- Activity list:
**a)** Using the extract on neutrino mass matrices, give short replies to these three questions.
(i) Around what value does the best fit for the mixing angle \(\theta _{13}\) lie?
(ii) How many possible cases of two texture zeros are there in the flavor basis, with the charged lepton mass matrix diagonal?
(iii) In which table are the viable texture structures listed?
**b)** Decide whether each statement agrees with the extract on neutrino mass matrices, answering yes or no and quoting the words that settle it.
(i) The currently available data are sufficient to fix the neutrino mass matrix unambiguously.
(ii) Seven of the possible texture structures with two vanishing cofactors survive the current experimental constraints.
(iii) \(B_1,B_2\), and C of texture zeros also appear as two zero cofactors.

- Selected extract:

»»

There has been a significant progress in a precise determination of the neutrino masses and mixings during the recent past. Recently, a non-zero and relatively large value of the last unknown mixing angle (\(\theta _{13}\)) has been confirmed by a number of neutrino oscillation experiments [1–5] with a best fit around \(9^{\circ }\). Relatively large value of \(\theta _{13}\) has brightened the prospects for exploring the Dirac-type CP-violating phase \(\delta \) in the lepton sector, determining the octant of atmospheric mixing angle (\(\theta _{23}\)) and identifying neutrino mass hierarchy. However, the currently available data on neutrino masses and mixings is not enough to determine the neutrino mass matrix (\(M_{\nu }\)) unambiguously and additional theoretical inputs such as zero textures [6–12], vanishing minors [13–19], hybrid textures [20–22] and equalities between elements [23] amongst others which restrict the structure of \(M_{\nu }\) become necessary for further progress.

Neutrino mass matrices with two texture zeros or two vanishing cofactors are the most extensively studied texture structures. In the flavor basis, with the charged lepton mass matrix diagonal, there are 15 possible cases of two texture zeros (TZ) in the effective neutrino mass matrix \(M_\nu \) of which only seven are compatible with the current neutrino oscillation data [24]. Similarly, in the case of two vanishing cofactors (TC) only 7 out of the possible 15 texture structures survive the current neutrino experimental constraints. The viable texture structures in the case of TZ and TC are listed in Table 1. \(A_1,A_2,B_3\), and \(B_4\) texture structures of TZ in the nomenclature of Ref. [6] are equivalent to the \(A_1,A_2,B_3\), and \(B_4\) classes of TC, respectively in the nomenclature of Ref. [13]. \(B_1,B_2\), and C of texture zeros do not appear as two zero cofactors and \(B_5,B_6\), and D of TC provide non-trivial vanishing cofactors when confronted with the neutrino oscillation data.

««

- Given material:

»»

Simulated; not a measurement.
{"formula": "SrCaNi4Sn2", "space_group": "P-6m2", "property": "optical response and colour of a metal", "method": {"name": "r²SCAN", "program": "dft", "known_error": "In our tests on 21 metals, its reflectance near 633 nm missed the measured one by 4 percentage points in the median, but by 19 to 28 in copper, TiN and AuAl₂, and in an earlier test by 38 in VN."}, "notes": ["The spectrum is that of independent particles, without local fields or spin–orbit coupling. The free electrons' damping isn't calculated, but taken as 0.1 eV. The transitions between bands are smeared by 0.1 eV, and their lifetimes, which would smooth peaks and dips, are left out.", "A reflectance is a flat surface's at normal incidence, and the colour is that of its mirror reflection in daylight. They and ε are means over polarisations. The film is free-standing and has that mean ε, and the sunlight is AM1.5G. The sphere is far smaller than the wavelength, and a value for a range is a mean over photon energy. The dip is the lowest clear local minimum from 390 to 750 nm, and its place is only rough.", "The lowest plasmon is taken as the first energy at which ε₁ rises through zero with an ε₂ under 2, or under 5 if that zero is sharp. The strongest peak of energy loss can lie far higher. Over 8 eV ε₁ often grazes zero, so the plasmon can be many eV wide, and another zero could have counted. Its energy hasn't been tested against measurement."], "values": {"unscreened_plasma_energy_of_free_electrons_eV": 5.11, "least_unscreened_plasma_energy_over_polarisations_eV": 2.22, "polarisation_of_plasmon_and_onset": "across c", "lowest_plasmon_eV": 12.08, "interband_onset_eV": null, "reflectance_percent": {"450 nm": 44, "550 nm": 47, "633 nm": 44, "650 nm": 46}, "permittivity_at_633_nm": {"ε1": -0.52, "ε2": 9.7}, "dip_in_reflectance": {"wavelength_nm": 600, "reflectance_percent": 42}, "interband_ε2": {"0.5 eV": 6.6, "0.75 eV": 4.2, "1 eV": 6.2, "1.25 eV": 16, "1.5 eV": 12, "2 eV": 9.4, "3 eV": 6.0, "5 eV": 4.4}, "plasmonic_quality_−ε1/ε2_at_633_nm": 0.05, "colour_CIELAB": {"L*": 74, "a*": -7, "b*": 1, "C*": 7}, "sunlight_absorbed_by_an_opaque_piece_percent": 44, "daylight_through_a_10_nm_film_percent": 37, "width_of_hyperbolic_range_eV": 0.51, "absorption_of_a_small_sphere_in_water_um2_per_um3": {"400 to 700 nm": 29, "700 to 1350 nm": 8.1}, "mean_interband_ε2_from_800_to_2500_nm": 8.6}, "structure": {"cell": {"a": 4.331, "c": 10.166}, "sites": [["Sr", "1a", 0, 0, 0], ["Ca", "1d", "1/3", "2/3", 0.5], ["Ni", "2g", 0, 0, 0.2927], ["Ni", "2h", "1/3", "2/3", 0.2262], ["Sn", "2i", "2/3", "1/3", 0.2596]], "relaxed_in": "r²SCAN", "starting_structure": "a calculated one from the Open Quantum Materials Database"}, "ground_state": {"method": "r²SCAN", "program": "dft", "energy_above_hull_meV_per_atom": 65, "magnetic_order": "none"}, "notes_on_the_results": {"notes": ["The free electrons' plasma energy is 5.11 eV (6.1 across c and 2.2 along c). The plasmon is given for light polarised across c, where the crystal conducts best. That polarisation's ε₁ first rises through zero at 3.64 eV, but with an ε₂ of 3.9 that is too damped to count as a plasmon. With such a loss a zero counts only if its width is under a fifth of its energy, and this one's width is 0.85 eV. The lowest zero that is sharp, or has little loss, is the plasmon at 12.08 eV.", "Up to 8 eV, the mean ε₂ of the transitions between bands has local peaks of 15 at 1.3 eV, 13 at 2.3 eV, 7.2 at 4.4 eV and 6.4 at 5.9 eV. For light polarised across c, the ε₂ of the transitions between bands is already over 1 at 0.3 eV, the lowest energy that is looked at, so no onset is given. A clear window, in which it stays under 1 just above the plasmon, is looked for only where the plasmon lies under 5 eV.", "At 633 nm, by axis, ε is −2.0 + 8.4i across c and 2.4 + 12i along c. Depending on the polarisation, it reflects 45% across c and 42% along c, a contrast of 3 points.", "Between 0.5 and 5 eV, a small sphere of it in water absorbs with its most prominent peak at 3.48 eV, where its cross-section for each volume is 55 μm² per μm³ and ε is −1.3 + 4.6i for the polarisation that absorbs most. By 5 eV that cross-section has risen further, to 73. The sphere's plasmon needs ε₁ near −3.5 and a small ε₂.", "From 0.68 eV to 1.19 eV the crystal is hyperbolic: ε₁ is negative for one polarisation and positive for another, and in both larger in size than ε₂. The loss matters least at 0.82 eV, where ε is −46 + 12i across c and 11 + 2.8i along c. Its lower end is set by the positive ε₁, and just beyond it ε is 3.5 + 3.6i along c. Its upper end is set by the positive ε₁, and just beyond it ε is 25 + 26i along c."]}, "run_times": {"this_property": ["r²SCAN single point with independent-particle optics (8 atoms, 500 k-points, 140 bands, k·p interpolation between the k-points): 1.8 min on 4 vCPUs (AMD EPYC)."]}}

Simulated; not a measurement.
{"material": "amorphous SiO₂/largely crystalline HfO₂ with an oxide layer of 50% Tc and 50% Y, at 3.6×10¹⁴ cations/cm²", "family": "thinner and thicker dipole layers between amorphous silica and largely crystalline hafnia", "design": {"dopant": "Tc", "codopant": "Y", "share": 50, "cations": 4}, "added_cations_1e14_per_cm2": {"Tc": 1.81, "Y": 1.81}, "method": "Learned potentials made this structure. NEP89 quenched the two films, and PET-MAD relaxed them, and then, with every mass set to 25 u, melted the middle of the stack at 5000 K, held it at 3200 K for 4.5 ps, cooled it to 1400 K in 9 ps and then to 100 K, and relaxed it. r²SCAN at 500 eV (PAW, Γ point, dipole correction) then relaxed it for up to 12 steps, towards 0.12 eV/Å. Atoms tagged 0 stayed where the potentials put them, and those tagged 2 moved as one body. The undoped stacks' and crystalline oxides' values were calculated beforehand in the DFT code, with the same PAW files. A threshold shift is the vacuum step of a blank, which is the same stack with a layer of HfO₂, less this stack's. In trials with Tc alone, at eight cations a cell, no chain of bonds joined the silica to the hafnia in 8 of 11 cells. The shift of such a cell is that of two separate faces with the oxide between them, and not of a bonded gate stack. The blank's layer has as many cations as this one. What HSE06 adds to the blank is taken from a blank with eight. No cell was tested for whether bonds still join the silica to the hafnia.", "check_against_measurements": "At this dose the method failed its check. With La, Al and Y, mean shifts from the blank were 0.165 V off, where predicting no shift gives 0.166, though the three came out in the measured order. From the stack with no layer, which wasn't the check's zero, they were 0.05 V off. The measured values were interpolated or scaled from other doses, and the other elements and quantities are unchecked at this one. No measured shift was compared for Tc. Measured with Y alone, in other stacks: −0.14 V for 0.1 nm of its oxide, and −0.22 V for 0.7 nm (Zheng et al., IEEE Transactions on Electron Devices, 2022).", "limits": "There is no silicon channel, gate metal or fixed charge, and the layer was put at the interface by hand. The potentials have no explicit long-range electrostatics. PET-MAD's energies favour large dipoles more than r²SCAN's do, so it probably exaggerates differences between layers. The slab's free faces can set its gap. The melt's height is fixed by an assumed volume for each oxide, which the added thickness mostly repeats.", "note": "This is one small glass. Its step scatters from glass to glass by 0.6 to 1.2 V, depending on the layer, so only the mean of many is a prediction. A state's shares are as the DFT code divides it among the atoms, and another division would give other shares.", "zero_of_the_shifts": "The blank only adds HfO₂ to HfO₂, which should shift nothing, yet its vacuum step lies 0.21 ± 0.05 V from that of the stack with no layer, for an unknown cause. So the zero of these shifts is unsure by about that much, and those from the blank were mostly more negative than the measured ones.", "threshold_shift_of_all_cells_V": {"mean": -0.266, "standard_error": 0.083, "cells": 114, "mean_from_the_stack_with_no_layer": -0.044}, "left_out_of_the_mean_because": "the gap was under 0.2 eV", "r2SCAN": {"vacuum_step_hafnia_less_silica_eV": 0.999, "slab_gap_eV": 0.036, "highest_filled_state_shares": {"Si": 0.0, "O": 0.95, "Hf": 0.05, "Y": 0.0, "Tc": 0.0}, "lowest_empty_state_shares": {"Si": 0.02, "O": 0.49, "Hf": 0.0, "Y": 0.0, "Tc": 0.49}, "threshold_shift_V": -2.806, "largest_force_left_eV_per_angstrom": 0.108, "dopants": {"Tc": {"effective_coordination_number": 4.0, "oxygen_bond_angstrom": 1.746, "share_of_its_oxygens_on_Si": 0.22, "share_of_its_oxygens_on_Hf": 0.44}, "Y": {"effective_coordination_number": 5.31, "oxygen_bond_angstrom": 2.254, "share_of_its_oxygens_on_Si": 0.8, "share_of_its_oxygens_on_Hf": 0.2}}, "Si_O_Si_bridges": 38, "oxygens_on_one_Si": 20, "O_O_bonds": 0}, "structure_from_the_learned_potentials": {"cell_angstrom": [10.5, 10.5, 29.0], "elements": "Si O O Si O O Si O O O O O O O O O O O Si Si O Si O O O O Si Si O O Si O O Si Si O Si O Si Si O O O O Si Si O O O O O O O Si Si O O O Si Si Si O O Si O O O Si O O O Si O Hf Hf O Hf O O O Hf O O Hf O O O O O O Hf Hf Hf O O O O Hf O Hf Hf O O Hf Hf O O Hf O Hf Hf O Hf O Hf O Hf O O O O O Hf O O Hf O O O Hf O O O O O O O O O O O Hf O Hf O O O O O Y Tc O O Y O Tc O O", "tags": "11011001011100100110111101100100010001010000011110010010001101101000101011122212211221222112121122221112122112222112111122112212112121122122111211111111111111", "positions_angstrom": [[5.9, 10.158, 11.851], [3.298, 6.881, 9.885], [6.627, 9.704, 5.595], [7.754, 1.282, 13.932], [8.963, 5.716, 12.249], [6.718, 4.893, 7.789], [4.509, 2.993, 8.502], [5.898, 2.902, 9.342], [7.6, 8.615, 7.886], [6.019, 4.607, 14.487], [6.297, 5.911, 12.145], [6.637, 9.735, 10.374], [5.556, 5.339, 5.451], [1.045, 4.351, 6.112], [3.859, 9.502, 9.938], [8.348, 3.036, 8.452], [1.243, 9.675, 5.726], [7.622, 4.667, 10.313], [2.869, 8.335, 10.488], [0.204, 8.68, 6.502], [4.805, 7.333, 14.869], [4.983, 8.828, 14.294], [4.716, 0.736, 11.78], [1.334, 8.832, 10.366], [4.457, 6.346, 7.571], [6.051, 9.833, 14.991], [5.437, 4.875, 13.03], [7.862, 9.688, 6.671], [9.864, 2.401, 6.415], [2.925, 8.098, 12.136], [4.021, 10.445, 8.611], [7.293, 3.114, 6.003], [2.915, 6.08, 5.478], [0.952, 2.337, 9.923], [3.371, 5.82, 8.634], [4.822, 3.277, 6.922], [7.117, 3.914, 9.032], [10.273, 2.907, 10.886], [1.555, 5.878, 6.368], [7.708, 5.955, 11.318], [3.652, 4.265, 9.051], [3.831, 10.454, 5.491], [1.917, 5.953, 7.949], [3.85, 1.557, 8.701], [6.113, 4.17, 6.45], [10.329, 10.436, 14.044], [7.677, 7.274, 10.301], [0.415, 8.992, 14.445], [7.187, 0.436, 12.572], [1.891, 1.73, 6.344], [5.171, 9.845, 7.63], [2.322, 2.249, 10.728], [8.015, 0.734, 7.16], [0.844, 2.901, 6.848], [10.018, 3.935, 16.753], [9.223, 9.119, 5.993], [2.683, 10.059, 7.776], [0.941, 3.118, 8.462], [0.225, 9.637, 9.527], [7.695, 8.716, 9.583], [2.395, 0.167, 6.289], [4.971, 3.557, 12.228], [0.351, 0.768, 9.592], [8.362, 2.306, 6.981], [0.932, 0.85, 14.877], [4.749, 7.971, 5.572], [0.517, 7.113, 6.11], [4.431, 6.442, 5.957], [9.137, 9.48, 9.99], [0.293, 8.938, 8.109], [6.636, 1.884, 14.933], [5.069, 9.499, 6.03], [5.188, 2.374, 17.052], [1.76, 9.505, 15.883], [1.04, 5.603, 19.235], [3.714, 9.169, 21.729], [4.831, 7.42, 22.018], [6.196, 0.417, 23.49], [0.058, 5.249, 17.535], [3.712, 5.674, 21.73], [4.829, 0.419, 22.015], [8.544, 2.449, 13.072], [5.033, 4.115, 19.833], [7.494, 9.163, 23.119], [3.714, 2.171, 21.728], [5.704, 7.57, 17.76], [8.964, 5.666, 21.73], [6.24, 2.163, 21.532], [8.638, 0.413, 23.541], [2.759, 8.055, 16.72], [4.824, 0.768, 15.691], [2.246, 9.167, 23.123], [6.475, 3.655, 16.176], [3.39, 3.921, 23.542], [2.163, 3.871, 19.491], [10.226, 3.958, 19.881], [8.638, 3.912, 23.54], [4.828, 3.922, 22.016], [8.643, 7.415, 23.547], [7.491, 2.162, 23.116], [4.219, 6.811, 16.788], [8.155, 9.586, 18.724], [2.931, 0.612, 16.729], [2.243, 2.169, 23.118], [0.787, 2.358, 19.392], [0.947, 3.92, 23.492], [8.965, 9.163, 21.729], [10.049, 9.231, 19.032], [3.697, 1.895, 14.394], [10.082, 7.415, 22.021], [10.078, 3.914, 22.017], [0.994, 9.158, 21.539], [7.494, 5.664, 23.119], [3.031, 5.805, 18.251], [6.449, 8.825, 19.265], [3.395, 7.422, 23.549], [3.774, 3.8, 18.244], [4.851, 7.43, 19.995], [0.043, 7.366, 19.732], [2.644, 9.441, 19.053], [6.242, 9.161, 21.535], [6.202, 7.415, 23.492], [1.844, 2.651, 15.255], [5.042, 10.087, 17.509], [6.197, 3.918, 23.49], [2.243, 5.67, 23.122], [1.782, 6.652, 14.516], [0.99, 2.163, 21.534], [2.953, 1.739, 18.949], [3.504, 2.264, 12.403], [6.241, 5.665, 21.534], [8.378, 3.818, 16.706], [0.991, 5.663, 21.536], [4.946, 0.16, 19.831], [3.608, 9.679, 14.612], [3.389, 0.421, 23.54], [8.963, 2.162, 21.726], [0.424, 9.513, 17.351], [0.952, 7.414, 23.497], [0.948, 0.419, 23.491], [10.426, 0.532, 19.846], [5.955, 5.931, 19.395], [0.311, 2.626, 17.391], [10.079, 0.414, 22.017], [8.844, 0.328, 14.641], [5.475, 5.003, 17.383], [7.466, 7.153, 19.623], [5.458, 8.842, 12.684], [10.29, 0.222, 12.452], [10.151, 4.011, 12.919], [3.67, 0.14, 18.562], [0.057, 3.859, 15.177], [2.913, 3.786, 16.405], [8.955, 1.152, 11.204], [1.819, 3.217, 13.299], [2.444, 6.553, 12.995], [3.894, 5.565, 13.119], [1.332, 5.726, 12.01]]}, "structure_after_r2SCAN": {"cell_angstrom": [10.5, 10.5, 29.0], "elements": "Si O O Si O O Si O O O O O O O O O O O Si Si O Si O O O O Si Si O O Si O O Si Si O Si O Si Si O O O O Si Si O O O O O O O Si Si O O O Si Si Si O O Si O O O Si O O O Si O Hf Hf O Hf O O O Hf O O Hf O O O O O O Hf Hf Hf O O O O Hf O Hf Hf O O Hf Hf O O Hf O Hf Hf O Hf O Hf O Hf O O O O O Hf O O Hf O O O Hf O O O O O O O O O O O Hf O Hf O O O O O Y Tc O O Y O Tc O O", "tags": "11011001011100100110111101100100010001010000011110010010001101101000101011122212211221222112121122221112122112222112111122112212112121122122111211111111111111", "positions_angstrom": [[5.966, 10.345, 11.671], [3.301, 6.87, 9.887], [6.627, 9.704, 5.595], [7.878, 1.396, 13.792], [9.013, 5.834, 12.118], [6.718, 4.893, 7.789], [4.509, 2.993, 8.502], [5.907, 2.892, 9.319], [7.6, 8.615, 7.886], [6.176, 4.684, 14.329], [6.304, 6.058, 12.066], [6.706, 9.906, 10.222], [5.556, 5.339, 5.451], [1.045, 4.351, 6.112], [3.88, 9.489, 9.924], [8.348, 3.036, 8.452], [1.243, 9.675, 5.726], [7.601, 4.719, 10.286], [2.901, 8.325, 10.516], [0.204, 8.68, 6.502], [4.587, 7.514, 14.434], [4.962, 9.041, 13.995], [4.785, 0.906, 11.575], [1.366, 8.821, 10.368], [4.457, 6.346, 7.571], [6.079, 9.898, 14.788], [5.518, 4.933, 12.909], [7.862, 9.688, 6.671], [9.864, 2.401, 6.415], [3.048, 8.139, 12.148], [4.021, 10.445, 8.611], [7.293, 3.114, 6.003], [2.915, 6.08, 5.478], [0.996, 2.321, 9.889], [3.371, 5.82, 8.634], [4.822, 3.277, 6.922], [7.117, 3.914, 9.032], [10.325, 2.958, 10.798], [1.555, 5.878, 6.368], [7.718, 6.045, 11.251], [3.652, 4.265, 9.051], [3.831, 10.454, 5.491], [1.917, 5.953, 7.949], [3.85, 1.557, 8.701], [6.113, 4.17, 6.45], [10.441, 10.548, 13.82], [7.657, 7.354, 10.248], [0.597, 9.135, 14.244], [7.234, 0.603, 12.432], [1.891, 1.73, 6.344], [5.171, 9.845, 7.63], [2.377, 2.252, 10.642], [8.015, 0.734, 7.16], [0.844, 2.901, 6.848], [10.162, 4.23, 16.485], [9.223, 9.119, 5.993], [2.683, 10.059, 7.776], [0.941, 3.118, 8.462], [0.263, 9.64, 9.537], [7.727, 8.787, 9.549], [2.395, 0.167, 6.289], [5.139, 3.651, 12.018], [0.405, 0.772, 9.52], [8.362, 2.306, 6.981], [0.993, 1.05, 14.612], [4.749, 7.971, 5.572], [0.517, 7.113, 6.11], [4.431, 6.442, 5.957], [9.17, 9.515, 9.959], [0.293, 8.938, 8.109], [6.779, 1.99, 14.816], [5.069, 9.499, 6.03], [5.282, 2.559, 16.885], [1.869, 9.795, 15.694], [1.138, 5.966, 18.939], [3.877, 9.545, 21.394], [4.995, 7.796, 21.682], [6.36, 0.793, 23.155], [0.187, 5.569, 17.22], [3.876, 6.05, 21.394], [4.992, 0.795, 21.68], [8.67, 2.551, 12.946], [5.17, 4.48, 19.516], [7.658, 9.539, 22.783], [3.877, 2.547, 21.392], [5.866, 7.819, 17.379], [9.128, 6.042, 21.394], [6.404, 2.539, 21.196], [8.802, 0.789, 23.205], [3.045, 8.511, 16.568], [4.958, 0.955, 15.454], [2.41, 9.543, 22.787], [6.615, 3.817, 16.049], [3.553, 4.297, 23.206], [2.269, 4.245, 19.211], [10.326, 4.318, 19.54], [8.802, 4.288, 23.204], [4.992, 4.298, 21.68], [8.807, 7.791, 23.211], [7.655, 2.538, 22.781], [4.297, 7.074, 16.531], [8.218, 10.023, 18.358], [3.011, 0.958, 16.438], [2.407, 2.545, 22.782], [0.893, 2.713, 19.11], [1.111, 4.296, 23.156], [9.129, 9.539, 21.393], [10.082, 9.586, 18.774], [3.848, 2.138, 14.218], [10.246, 7.791, 21.686], [10.242, 4.29, 21.681], [1.158, 9.534, 21.203], [7.658, 6.04, 22.783], [3.14, 6.137, 17.929], [6.566, 9.161, 18.896], [3.559, 7.798, 23.213], [3.879, 4.125, 17.985], [5.038, 7.758, 19.64], [0.146, 7.717, 19.422], [2.769, 9.934, 18.87], [6.406, 9.537, 21.199], [6.365, 7.791, 23.156], [1.968, 2.84, 15.117], [5.093, 10.312, 17.242], [6.361, 4.294, 23.154], [2.407, 6.046, 22.786], [2.082, 6.802, 14.82], [1.154, 2.539, 21.198], [3.018, 2.128, 18.615], [3.6, 2.43, 12.262], [6.405, 6.041, 21.198], [8.534, 4.03, 16.506], [1.155, 6.039, 21.2], [5.131, 0.604, 19.516], [3.661, 9.983, 14.3], [3.553, 0.797, 23.205], [9.127, 2.538, 21.39], [0.521, 9.784, 17.12], [1.116, 7.79, 23.161], [1.112, 0.795, 23.156], [10.522, 0.898, 19.515], [6.164, 6.265, 19.066], [0.521, 2.925, 17.066], [10.243, 0.79, 21.681], [8.946, 0.381, 14.441], [5.621, 5.252, 17.098], [7.651, 7.552, 19.258], [5.521, 9.006, 12.437], [10.345, 0.279, 12.227], [10.284, 4.171, 12.754], [3.833, 0.571, 18.311], [0.202, 4.132, 14.926], [3.07, 4.083, 16.115], [8.966, 1.267, 11.064], [1.911, 3.339, 13.113], [2.703, 6.713, 13.278], [3.914, 5.427, 13.131], [1.426, 5.999, 12.392]]}, "run_times": ["melt and quench of 2 cells with the learned potential PET-MAD, 64 runs (158 atoms): 2,080 to 5,128 s each on 4 vCPUs (AMD EPYC, Intel Xeon).", "r²SCAN relaxation, 128 runs (158 atoms): 125 to 677 s each on 16 vCPUs (AMD EPYC, Intel Xeon).", "HSE06 single point, 3 runs (158 atoms): 720 to 1,061 s each on 16 vCPUs (AMD EPYC)."]}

««

- Answers to the problems:
**a)**
(i) The best fit lies around \(9^{\circ }\).
(ii) There are 15 possible cases.
(iii) They are listed in Table 1.

**b)**
(i) No: "the currently available data on neutrino masses and mixings is not enough to determine the neutrino mass matrix (\(M_{\nu }\)) unambiguously".
(ii) Yes: "only 7 out of the possible 15 texture structures survive the current neutrino experimental constraints".
(iii) No: "\(B_1,B_2\), and C of texture zeros do not appear as two zero cofactors".